For those of you wondering what was so bad about being asked if I was alright when I was clearly struggling, I will try to explain it.

One, no one else in class was held to this standard or essentially called out for their inability to use chopsticks. They are Americans taking a Japanese course. I was an American employed at a Japanese cultural center who had demonstrated knowledge of cultural customs consistently.

Two, だいじょうぶ is often a word I associated with feelings or social situations.

Ex: “先生、宿題を忘れって。すみませんでした。”


These rough sentences translate to something along the lines of:

“Sensei, I forgot to bring in my homework. I am sorry.”

“It is alright.”

In this format, it is fine. It is referring to an action. Now in the situation I described earlier, a verb like 出来る which denotes the ability to complete a task or knowledge of a skill could have been used.

Or hell, maybe I overthought the entire situation and it really was just a genuine question of concern over not being able to pick up a slice of purple vegan sushi with cheap wooden chopsticks.


That night, I went home and literally Googled how to use chopsticks. I came across a video on RocketNews24 in 360p that demonstrated the agreed upon correct way to use chopsticks in Japan. I practiced with those old wooden Chinese chopsticks in my utensil drawer at home until my hand was sore.

Next event involving food at work, I showed off my skills gingerly. I sat up straight and tried to emulate a swan, graceful in my movements and daintily clumping sticky rice into balls to plop into my mouth.

Once I was alone, I placed my chopsticks down to give my hand a rest. For some reason, my American hands were determined to resist the proper way. For the remainder of my time at the company, I never received another disapproving glance when using chopsticks. My usage no longer set off internal radars that boiled over to subdued glances of inner fury.

Japanese language and culture relies heavily on context and nonverbal cues. I’ve also heard that this is true for other East Asian cultures but I do not have first-hand experiences to speak upon that prevalent belief.

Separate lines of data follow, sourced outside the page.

Relaxed structures from a DFT study of the perfect 60° dislocation in ZnSe (F-43m)

They can include metastable forms and reference structures, such as a clean host or a free molecule. Learned potentials proposed many of the starting structures, and made any amorphous part.

A clean dipole's atoms and cell (144 Se and 144 Zn atoms), relaxed in r2SCAN:
288
Lattice="18.2563 -19.66 -0.5956 23.4876 19.66 0.4668 0 0 8.0139" pbc="T T T"
Se 25.005 -0.43 -0.044
Zn 20.317 0.32 0.03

So, what was the point of this self-deprecating retelling of a cultural mishap in relation to the Gaijin Smash I wrote of earlier?

I mean it to be a cautionary tale.

Wry tone aside, if you do ever travel to Japan, or any country foreign to your own – it is best to try to learn a bit of the local customs. It will go a long way, even if you don’t think it will.

In my case of working at a cultural center, the Gaijin Smash stopped being an option long ago.

I’ve noticed that when you truly immerse yourself in a culture, you will try your best to not offend and assimilate. This is common knowledge, yes, but it was not common knowledge to me in regards to how I was already perceived by my co-workers. I was perceived to essentially know better than to feign ignorance in something so basic in most Pan-Asian cultures.

I was perceived as someone who tried their best at having social fluency in Japanese culture and lost face by having no knowledge of how to fundamentally break bread.

If I went to Japan tomorrow and ordered a bowl of ramen, would I be looked down upon if I misused my chopsticks and did not slurp loudly to show my appreciation for the food in front of me?

Probably not, I am just another tourist gaijin.

Gaijin smash rules would be in effect.

If there was ramen brought to the workplace, would I find my co-workers slurping loudly? Probably not, no. At least not in my presence. That is not American culture, but properly holding chopsticks would be a must. It is that simple dichotomy that taught me the difference between when and where not to try to employ Gaijin Smash while at the cultural center.

It taught me the importance of self-examination and questioned my own sense of cultural integrity – a lesson I will not soon forget.